If Yahoo! ( YHOO) rolls out a new look and nobody notices, does it make a difference?

Ever since Google ( GOOG) debuted its finance site to great fanfare last March, Internet investors have been waiting for the other shoe to fall. Google Finance has since been seen as a disappointment -- as TheStreet.com's Jonathan Berr pointed out , it made up less than a percent of Google's total traffic -- but it introduced features such as interactive graphs that Yahoo! would, in time, surely try to surpass.

On Monday, the other shoe finally dropped. But it made a very soft -- barely audible, in fact -- thud. And it didn't come without more than its share of glitches.

The new Yahoo! Finance has evolved in three ways: It now offers interactive stock charts that can be more easily customized, finance-related video feeds from the likes of CNN.com and ABC.com, and a revised interface for its highly trafficked message boards.

The problem is that these changes were greeted with either resounding silence or, in the case of the message boards, anguished mewling among users who didn't appreciate the changing a format they were already happy with.

Let's start with the message boards. Yahoo!'s stock boards have long been the most active online community of investors, long and short. You either love it or hate it, depending on what you're looking for. If you have a thick skin and favor anonymity, sarcasm, the caps-lock key and long, off-topic discussions designed to antagonize, then this is the place for you. If you want information and want it quickly, you're in the wrong place.

Yahoo!'s new design seems geared toward less time-wasting and more information.

Messages can be rated according to how useful they are, and the less useful comments can be easily filtered out. They are also sorted by thread, not simply chronological posting. You can make users disappear from your online world simply by clicking a link below their names.

This was clearly intended to make the boards more useful, but on Monday it had the opposite effect. Instead of calm and order, the boards -- especially the one for Yahoo!'s own stock ticker -- were a great Kabuki-fest of revolt, outrage and hyperbole.

The censors at TheStreet.com would rather not reprint the complaints here, but let's just say that the most common was that the new Yahoo! message boards are guilty of an act that, in public at least, is most commonly performed on a plastic straw.

Again, this may be entertaining to some, but is it informative?

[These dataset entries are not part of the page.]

Ti 2.877 0.099 19.753
Ti 4.371 2.693 19.843
Ti 1.453 2.789 19.82
Ti 5.835 5.296 19.815
Ti -0.015 5.352 19.8
Ti 4.337 7.865 19.83
Ti -2.953 10.542 19.849
Ti 1.444 7.903 19.906
Ti -0.01 10.596 19.942
Ti 1.472 13.241 19.915
Co -0.924 4.048 21.729
Co 3.558 4.154 21.725
Si 2.731 1.835 21.796
Si -1.687 6.347 21.818
Si 2.69 6.474 21.803
Si 6.923 1.785 21.872
Co -0.784 8.612 21.863
Co 3.519 8.699 21.856
Co -0.718 12.825 21.891
Co 3.406 12.785 21.879
Si -1.666 10.73 22
Si 2.469 10.727 22.034
Si 1.313 4.169 22.196
Si -3.056 12.839 22.184
Si 5.69 4.057 22.405
Si -3.041 8.518 22.393
Co 0.435 1.923 22.494
Co 0.453 6.366 22.608
Co 4.849 6.366 22.59
Si 1.326 8.508 22.609
Co 4.795 1.92 22.721
Co -3.926 10.729 22.677
Si 1.307 12.811 22.71
Co 0.402 10.696 22.89
Co 3.317 0.824 0.849
Co -1.024 5.239 0.842
Co 3.339 5.247 0.801
Co 7.771 0.865 0.938
Si -0.123 3.091 0.875
Si 4.194 3.114 0.887
Si -0.152 7.481 0.947
Si 4.254 7.501 0.931
Co -1.053 9.596 0.97
Co 3.36 9.634 1.01
Si -0.19 11.872 1.049
Si 4.259 11.854 1.017
Si 1.218 0.892 1.687
Si 1.221 5.264 1.667
Si 5.595 5.273 1.664
Si 5.582 0.903 1.771
Co 2.089 3.023 1.757
Co 6.492 3.035 1.777
Co -2.291 7.411 1.805
Co 2.103 7.408 1.808
Si -3.17 9.656 1.765
Si 1.212 9.64 1.855
Co -2.298 11.796 1.866
Co 2.102 11.802 1.898
Co -0.095 3.949 3.036
Co 4.28 3.953 3.028
Si 3.394 1.712 3.107
Si 7.798 1.72 3.128
Si -0.972 6.075 3.099
Si 3.415 6.081 3.093
Co -0.109 8.306 3.114
Co 4.286 8.319 3.104
Co -0.108 12.723 3.134
Co 4.293 12.726 3.125
Si -0.984 10.464 3.186
Si 3.42 10.474 3.2
Si 2.039 3.89 3.896
Si 6.425 3.893 3.904
Co 1.176 1.746 3.985
Co 5.546 1.747 3.986
Co 1.169 6.123 3.969
Co 5.551 6.121 3.965
Si -2.338 8.262 3.958
Si 2.048 8.259 3.966
Co -3.207 10.5 4.04
Co 1.164 10.502 4.05
Si -2.35 12.65 3.98
Si 2.037 12.652 3.994
Co -1.009 5.197 5.243
Co 3.363 5.197 5.23
Co 3.361 0.818 5.268
Co 7.754 0.824 5.266
Si -0.145 3.06 5.29
Si 4.231 3.058 5.274
Si -0.143 7.434 5.333
Si 4.247 7.438 5.323
Co -1.024 9.574 5.314
Co 3.369 9.573 5.311
Si -0.157 11.811 5.364
Si 4.239 11.815 5.356
Si 5.606 0.838 6.124
Si 1.22 0.853 6.137
Co 2.094 2.992 6.141
Co 6.489 2.984 6.143
Si 1.221 5.243 6.101
Si 5.62 5.232 6.085
Co -2.283 7.38 6.188
Co 2.095 7.389 6.181
Si -3.154 9.619 6.184
Si 1.228 9.617 6.18
Co -2.289 11.745 6.236
Co 2.106 11.747 6.214
Co -0.081 3.906 7.429
Co 4.314 3.908 7.389
Si 3.412 1.663 7.482
Si 7.815 1.66 7.528
Si -0.953 6.055 7.518
Si 3.427 6.066 7.451
Co -0.081 8.29 7.484
Co 4.314 8.293 7.488
Co -0.081 12.658 7.479
Co 4.311 12.677 7.467
Si -0.968 10.424 7.602
Si 3.436 10.436 7.604
Si 2.048 3.857 8.236
Co 5.589 1.676 8.304
Si 6.471 3.84 8.27
Co 1.169 6.112 8.334
Co 5.571 6.074 8.297
Si 2.087 12.597 8.341
Co 1.165 1.74 8.387
Si -2.304 8.202 8.366
Si 2.064 8.224 8.352
Co 1.195 10.451 8.418
Si -2.371 12.596 8.374
Co -3.214 10.463 8.483
Co 3.391 5.125 9.494
Co 3.351 0.763 9.593
Si 4.305 3.002 9.637
Co 7.832 0.684 9.725
Co -0.964 5.122 9.652
Co -0.974 9.463 9.748
Co 3.409 9.461 9.75
Si 4.282 7.311 9.794
Si -0.047 3.051 9.947
Si -0.144 11.733 9.865
Si -0.089 7.324 9.982
Si 4.285 11.623 10.175
Si 5.495 5.055 10.326
Si 5.421 0.743 10.362
Si 1.297 5.109 10.383
Si 1.317 0.885 10.525
Co 6.475 2.94 10.454
Co 2.25 3.005 10.455
Co -2.29 7.131 10.529
Co 2.155 7.238 10.519
Si 1.256 9.513 10.535
Co 2.018 11.746 10.539
Si -3.108 9.379 10.561
Co -2.238 11.712 10.611
C 6.987 1.2 11.315
Ti 4.367 2.77 12.43
Ti 2.9 5.352 12.449
Ti 2.899 0.106 12.52
Ti -0.038 5.44 12.514
Ti 4.358 8.036 12.461
Ti -1.507 8.084 12.535
Ti -0.003 10.662 12.522
Ti -4.472 13.205 12.451
Ti 1.422 2.717 12.606
Ti 1.452 8.038 12.634
Ti 2.888 10.59 12.571
Ti 5.872 0.084 12.723
Ti 7.319 2.71 12.704
Ti 5.883 5.418 12.675
Ti -2.958 10.684 12.693
N 2.91 1.856 13.673
N -1.451 4.508 13.725
N 1.445 4.515 13.674
N 4.379 4.486 13.655
N -0.028 7.147 13.697
N 2.916 7.124 13.7
N 5.824 7.183 13.714
N -1.483 9.79 13.731
N -2.947 12.419 13.749
N -0.048 12.376 13.725
N -0.017 1.801 13.753
N 5.813 1.873 13.764
N 4.355 9.742 13.752
N 1.441 9.778 13.778
N 2.917 12.339 13.777
Ti 1.438 0.969 14.926
Ti -0.011 3.64 14.944
Ti 2.93 3.616 14.863
Ti 5.82 3.603 14.923
Ti -1.466 6.247 14.92
Ti 1.454 6.229 14.879
Ti 4.352 6.235 14.885
Ti -2.945 8.866 14.945
Ti -0.03 8.88 14.939
Ti 2.914 8.859 14.947
Ti 4.35 0.976 14.951
Ti 7.306 0.964 14.991
Ti -1.452 11.501 14.954
Ti 1.424 11.474 14.963
Ti 4.35 11.51 14.978
N 2.912 5.35 16.134
N -0.004 0.082 16.209
N 2.915 0.081 16.197
N 1.464 2.723 16.155
N 4.367 2.718 16.155
N 7.289 2.728 16.174
N -0.009 5.372 16.158
N 5.824 5.363 16.158
N -1.479 7.987 16.189
N 1.441 7.985 16.188
N 4.366 7.976 16.179
N -2.933 10.605 16.215
N -0.019 10.604 16.223
N 2.903 10.595 16.21
N 1.434 13.225 16.218
Ti 0.005 1.831 17.404
Ti 2.913 1.838 17.417
Ti 5.819 1.823 17.427
Ti 4.39 4.45 17.404
Ti -1.482 4.476 17.409
Ti 1.439 4.453 17.358
Ti -0.003 7.093 17.421
Ti 2.905 7.098 17.421
Ti 5.816 7.087 17.428
Ti -2.937 12.332 17.427
Ti -1.469 9.729 17.483
Ti 1.433 9.724 17.484
Ti 4.372 9.716 17.468
Ti 0.005 12.333 17.508
Ti 2.905 12.359 17.471

A periodic cell (CCo72N45Si72Ti60), relaxed in r2SCAN with the first 54 atoms held:
250
Lattice="8.7644 0 0 -4.3822 13.1466 0 -0.7296 0.1152 23.0593" pbc="T T T"
N 1.45 0.997 18.618
N 7.294 0.954 18.637
N 2.917 3.534 18.581
N 0.014 3.611 18.566
N 5.823 3.569 18.634
N -1.472 6.168 18.585
N 1.44 6.208 18.599
N 4.365 6.162 18.616
N 4.38 0.949 18.683
N -2.945 8.817 18.679
N -0.006 8.824 18.674
N 2.901 8.774 18.662
N -1.475 11.44 18.699
N -4.361 11.509 18.673
N 1.457 11.472 18.734
Ti 2.895 5.268 19.647
Ti -1.435 2.768 19.661
Ti -1.472 7.897 19.737
Ti 2.973 10.552 19.706
Ti 0.004 0.122 19.779
Ti 2.877 0.099 19.753
Ti 4.371 2.693 19.843
Ti 1.453 2.789 19.82
Ti 5.835 5.296 19.815
Ti -0.015 5.352 19.8
Ti 4.337 7.865 19.83
Ti -2.953 10.542 19.849
Ti 1.444 7.903 19.906
Ti -0.01 10.596 19.942
Ti 1.472 13.241 19.915
Co -0.924 4.048 21.729
Co 3.558 4.154 21.725
Si 2.731 1.835 21.796
Si -1.687 6.347 21.818
Si 2.69 6.474 21.803
Si 6.923 1.785 21.872
Co -0.784 8.612 21.863
Co 3.519 8.699 21.856
Co -0.718 12.825 21.891
Co 3.406 12.785 21.879
Si -1.666 10.73 22
Si 2.469 10.727 22.034
Si 1.313 4.169 22.196
Si -3.056 12.839 22.184
Si 5.69 4.057 22.405
Si -3.041 8.518 22.393
Co 0.435 1.923 22.494
Co 0.453 6.366 22.608
Co 4.849 6.366 22.59
Si 1.326 8.508 22.609
Co 4.795 1.92 22.721
Co -3.926 10.729 22.677
Si 1.307 12.811 22.71
Co 0.402 10.696 22.89
Co -1.022 5.258 0.844
Co 3.341 5.266 0.803
Co 3.318 0.844 0.854
Co 7.77 0.883 0.941
Si -0.12 3.109 0.877
Si 4.198 3.132 0.887
Si -0.149 7.504 0.946
Si 4.257 7.524 0.93
Co -1.053 9.619 0.974
Co 3.36 9.656 1.013
Si 4.263 11.876 1.02
Si -0.186 11.893 1.051
Si 1.22 0.926 1.692
Si 1.225 5.296 1.669
Si 5.599 5.304 1.664
Si 5.585 0.935 1.777
Co 2.09 3.056 1.76
Co 6.491 3.066 1.777
Co -2.29 7.449 1.803
Co 2.104 7.444 1.809
Si -3.167 9.696 1.768
Si 1.217 9.68 1.862
Co -2.298 11.836 1.87
Co 2.101 11.841 1.903
Co -0.092 3.992 3.034
Co 4.281 3.995 3.027
Si 3.397 1.759 3.114
Si 7.8 1.765 3.133
Si -0.966 6.124 3.09
Si 3.42 6.128 3.087
Co -0.106 8.358 3.108
Co 4.288 8.371 3.101
Co -0.108 12.774 3.138
Co 4.293 12.777 3.13
Si -0.979 10.52 3.189
Si 3.425 10.53 3.202
Si 2.043 3.946 3.897
Si 6.429 3.95 3.899
Co 1.177 1.805 3.992
Co 5.547 1.806 3.994
Co 1.174 6.186 3.96
Co 5.552 6.185 3.954
Si -2.332 8.333 3.951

Given the anonymity of the message boards, it's impossible to tell if the sense of betrayal reflects a majority view or a handful of people posting over and over under different usernames. Although there were threats to boycott Yahoo! and move to Google or RagingBull.com, the only message posted in the last month under Yahoo!'s stock on Google Finance was titled, "Hello Hello? Anyone out there?"

The rest of the rollout of Yahoo!'s new finance site was quieter -- maybe too quiet. This is too bad, since they bring needed improvements to what is already the best and busiest finance site.

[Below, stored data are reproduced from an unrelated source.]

Relaxed structures from a DFT study of these cases:
- Sn on Ga's site with added H near the interface of amorphous SiO2 on amorphous InGaZnO4
- Sn on Ga's site near the interface of amorphous SiO2 on amorphous InGaZnO4

They can include metastable forms and reference structures, such as a clean host or a free molecule. Learned potentials proposed many of the starting structures, and made any amorphous part.

A periodic cell (Ga19In20O150Si35SnZn20, net moment 1 μB), relaxed in r2SCAN:
245
Lattice="11 0 0 0 11 0 0 0 26.3236" pbc="T T T"
Si 9.315 10.061 0.107
O 4.746 10.288 0.054
O 7.622 9.961 0.161
O 9.772 0.533 0.43
O 6.726 1.881 0.393
O 1.549 7.471 0.496
Zn 8.847 2.13 0.572
O 4.641 3.733 0.56
Zn 0.452 5.781 0.561
Ga 6.28 0.145 0.722
O 2.16 2.491 0.713
O 2.093 10.414 0.798
In 5.396 5.79 0.92
O 9.549 6.014 0.982
O 6.622 7.474 1.151
O 9.985 9.023 1.189
In 8.609 7.548 1.895
Ga 0.934 8.712 1.884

Like Google Finance, the new stock charts use Flash technology but go beyond what Google offers by incorporating Yahoo!'s rich troves of financial data: adding stock splits, dividends and stock prices of rival companies with one simple click.

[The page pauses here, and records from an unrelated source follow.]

Relaxed structures from a DFT study of a free-standing (110) film of 8 cation layers cut from polar orthorhombic (Pca21) Hf0.5Zr0.5O2; polar axis c, Hf and Zr in alternate planes, with 3 × (O added as a peroxide) on each face per 37 Å² cell

They can include metastable forms, forms that only their symmetry keeps from distorting, and reference structures, such as a clean host or a free molecule. Many lattices were held, and may come from another functional. Learned potentials proposed many of the starting structures, and made any amorphous part.

A film (8 Hf, 38 O and 8 Zr atoms), relaxed in r2SCAN+rVV10:
54
Lattice="5.0607 0 0 0 7.2744 0 0 0 29.5" pbc="T T F"
O 1.565 0.905 6.993
O 2.061 4.69 7.333
O 2.419 1.518 8.056
O 4.585 5.965 8.138
O 4.544 4.511 8.191
Zr 1.271 3.321 8.619
O 2.095 5.34 8.653
Hf 1.11 7.223 8.699
O 0.028 1.687 9.023
O 2.862 3.187 9.898
Hf 3.796 5.157 10.067
O 2.44 7.155 10.364
Zr 3.755 1.464 10.493
O 0.402 4.025 10.547
O 4.993 6.852 10.597
O 0.002 1.766 12.031
O 2.998 4.764 11.966
O 2.496 1.897 12.244
Zr 1.242 0.019 12.269
Hf 1.277 3.604 12.343
O 0.567 5.5 12.924
O 3.109 7.046 13.306
Hf 3.79 1.716 13.893
Zr 3.774 5.238 13.946
O 0.005 3.371 14.076
O 0.526 0.602 14.206
O 2.539 3.542 14.213
O 3.036 1.166 15.674
O 5.032 5.546 15.651
O 2.507 5.692 15.764
Zr 1.237 3.836 15.878
Hf 1.233 0.068 16.028
O 0.532 2.027 16.533
O 3.069 3.543 16.977
Hf 3.768 5.479 17.481
Zr 3.762 1.744 17.63
O 5.017 7.164 17.725
O 2.498 0.01 17.843
O 0.526 4.404 17.833
O 3.061 4.952 19.313
O 5.022 2.072 19.358
O 2.493 2.165 19.399
Zr 1.226 0.346 19.495
Hf 1.29 3.863 19.645
O 0.53 5.805 20.109
O 2.901 0.022 20.616
Hf 3.728 1.844 21.195
Zr 3.92 5.57 21.238
O 5.056 3.608 21.31
O 0.428 0.842 21.534
O 2.566 3.887 21.451
O 4.535 0.181 22.444
O 2.579 2.866 22.507
O 0.023 4.467 22.492

A film (8 Hf, 38 O and 8 Zr atoms), relaxed in r2SCAN+rVV10:
54
Lattice="5.0607 0 0 0 7.2744 0 0 0 29.6" pbc="T T F"
O 1.996 2.247 6.982
O 4.98 4.488 6.982
O 2.234 0.884 7.254
O 4.929 5.481 8.072
O 4.681 1.163 8.194
Zr 1.305 3.636 8.218
O 2.412 5.366 8.363
Hf 1.237 7.016 8.519
O 0.628 1.748 9.134
O 3.099 3.193 9.461
Hf 3.756 5.169 9.905
Zr 3.823 1.503 10.172
O 2.533 7.141 10.194
O 0.493 4.062 10.265
O 5.057 6.814 10.305
O 3.011 4.718 11.748
O 5.057 1.771 11.793
O 2.507 1.923 11.917
Zr 1.257 0.034 12
Hf 1.242 3.606 12.104
O 0.554 5.515 12.666
O 3.084 7.044 13.077
Hf 3.77 1.73 13.604
Zr 3.775 5.233 13.733
O 5.044 3.374 13.838
O 0.516 0.617 13.943
O 2.515 3.537 13.96
O 3.05 1.192 15.414
O 0.005 5.522 15.407
O 2.537 5.7 15.537
Hf 1.258 0.074 15.729
Zr 1.247 3.83 15.659
O 0.571 2.024 16.299
O 3.095 3.566 16.692
Hf 3.808 5.46 17.272
Zr 3.77 1.774 17.35
O 5.024 7.173 17.375
O 2.531 0.024 17.589
O 0.471 4.303 17.648
O 2.46 2.214 19.019
Zr 1.222 0.329 19.127
O 2.938 5.035 19.07
O 4.968 1.916 19.251
Hf 1.266 3.911 19.547
O 0.334 5.878 19.717
O 2.563 0.103 20.589
Hf 3.639 1.844 20.916
O 4.629 3.724 20.967
Zr 3.804 5.744 20.998
O 2.015 4.558 21.425
O 2.058 3.104 21.477
O 4.954 0.275 21.553
O 4.595 4.377 22.285
O 4.101 0.883 22.618

A film (8 Hf, 38 O and 8 Zr atoms), relaxed in r2SCAN+rVV10:
54
Lattice="5.0607 0 0 0 7.2744 0 0 0 29.3" pbc="T T F"
O 2.008 2.243 7.013
O 4.994 4.482 7.016
O 2.246 0.88 7.286
O 4.944 5.477 8.104
O 4.692 1.157 8.229
Zr 1.32 3.632 8.252
O 2.426 5.362 8.394
Hf 1.25 7.012 8.553
O 0.64 1.744 9.167
O 3.115 3.189 9.491
Hf 3.77 5.167 9.932
Zr 3.836 1.498 10.209
O 2.546 7.137 10.226
O 0.508 4.059 10.297
O 0.01 6.81 10.342
O 0.011 1.771 11.829
O 3.028 4.708 11.775
Zr 1.271 0.035 12.038
O 2.524 1.92 11.951
Hf 1.257 3.598 12.132
O 0.578 5.51 12.702
O 3.117 7.044 13.086
Hf 3.788 1.719 13.646
Zr 3.782 5.233 13.746
O 5.056 3.378 13.871
O 0.549 0.622 13.983
O 2.533 3.525 13.993
O 3.065 1.161 15.449
O 5.047 5.553 15.432
O 2.521 5.69 15.541
Zr 1.248 3.836 15.666
Hf 1.251 0.076 15.8
O 0.561 2.028 16.326
O 3.091 3.546 16.753
Hf 3.784 5.483 17.264
Zr 3.778 1.744 17.405
O 5.036 7.166 17.503
O 2.516 0.01 17.62
O 0.544 4.41 17.615
O 5.038 2.075 19.137
O 3.078 4.952 19.094
O 2.509 2.166 19.175
Zr 1.242 0.348 19.271
Hf 1.305 3.863 19.427
O 0.547 5.807 19.889
O 2.917 0.023 20.394
Hf 3.743 1.846 20.972
Zr 3.937 5.572 21.018
O 0.011 3.61 21.092
O 2.582 3.887 21.23
O 0.444 0.844 21.309
O 4.553 0.183 22.221
O 2.595 2.866 22.287
O 0.039 4.469 22.273
Relaxed structures from a DFT study of interstitial H near the interface of amorphous Al2O3 on amorphous InGa3Zn2O8

They can include metastable forms and reference structures, such as a clean host or a free molecule. Learned potentials proposed many of the starting structures, and made any amorphous part.

A periodic cell (Al52Ga30HIn10O158Zn20, charge +1), relaxed in r2SCAN:
271
Lattice="11 0 0 0 11 0 0 0 25.3497" pbc="T T T"
Ga 8.377 3.897 0.229
O 7.908 9.421 0.237
O 0.289 9.902 0.278
In 2.508 3.916 0.429
Zn 3.583 0.676 0.696
O 5.618 7.194 0.694
Zn 7.676 0.411 0.77
Ga 9.608 9.098 0.941
Ga 5.561 5.25 1.023
Ga 3.449 7.375 1.011
O 3.697 5.495 1.097
O 5.778 3.237 1.204
O 8.939 5.456 1.16
O 1.528 7.727 1.174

Other graph features include a dragable stock chart that can stretch much further back in time than the five-year limit on Google Finance; the ability to customize the chart according to typed-in dates and technical indicators; and easier printing and emailing of charts. Yahoo! also introduced a beta "badge" that allows blogs and other sites to easily post charts and news from individual stocks using Yahoo! feeds.

All of these moves will help cement Yahoo!'s site as the most comprehensive finance site and keep it several long strides ahead of Google.

According to Hitwise, Google Finance was ranked 37th in visitors at business-information sites, down from 28th after its March launch. Visitors spend a little more than 6 minutes a day on Google Finance, down from nearly 9 minutes in March, Hitwise said. (Yahoo! Finance visitors spent 11 minutes a day.)

So why did Google Finance receive so much coverage while the new Yahoo! Finance has been largely overlooked?

It may be that reporters and bloggers have since grown fatigued from chronicling the game of one-upmanship between the two companies.

Of course, some of the muted reaction might be Yahoo!'s own doing.

The company announced the new charts at 11:30 a.m. EDT Monday, but two hours after the stock market closed, they still hadn't gone live.

The Yahoo! Finance site appeared to be down for most of the hour after the market closed -- a time when many investors are hungry for prices and news -- and the Yahoo! PR official in charge had apparently turned his phone off from incoming calls.

The changes to Yahoo! Finance will almost certainly help the company in the long run, and force Google Finance to think fast if it doesn't want to fall even further behind.

But the ham-fisted way the launch was handled underscored a short-term risk: Two years ago, people used to marvel when Yahoo! rolled out some new innovation. Now, they shrug, or even complain.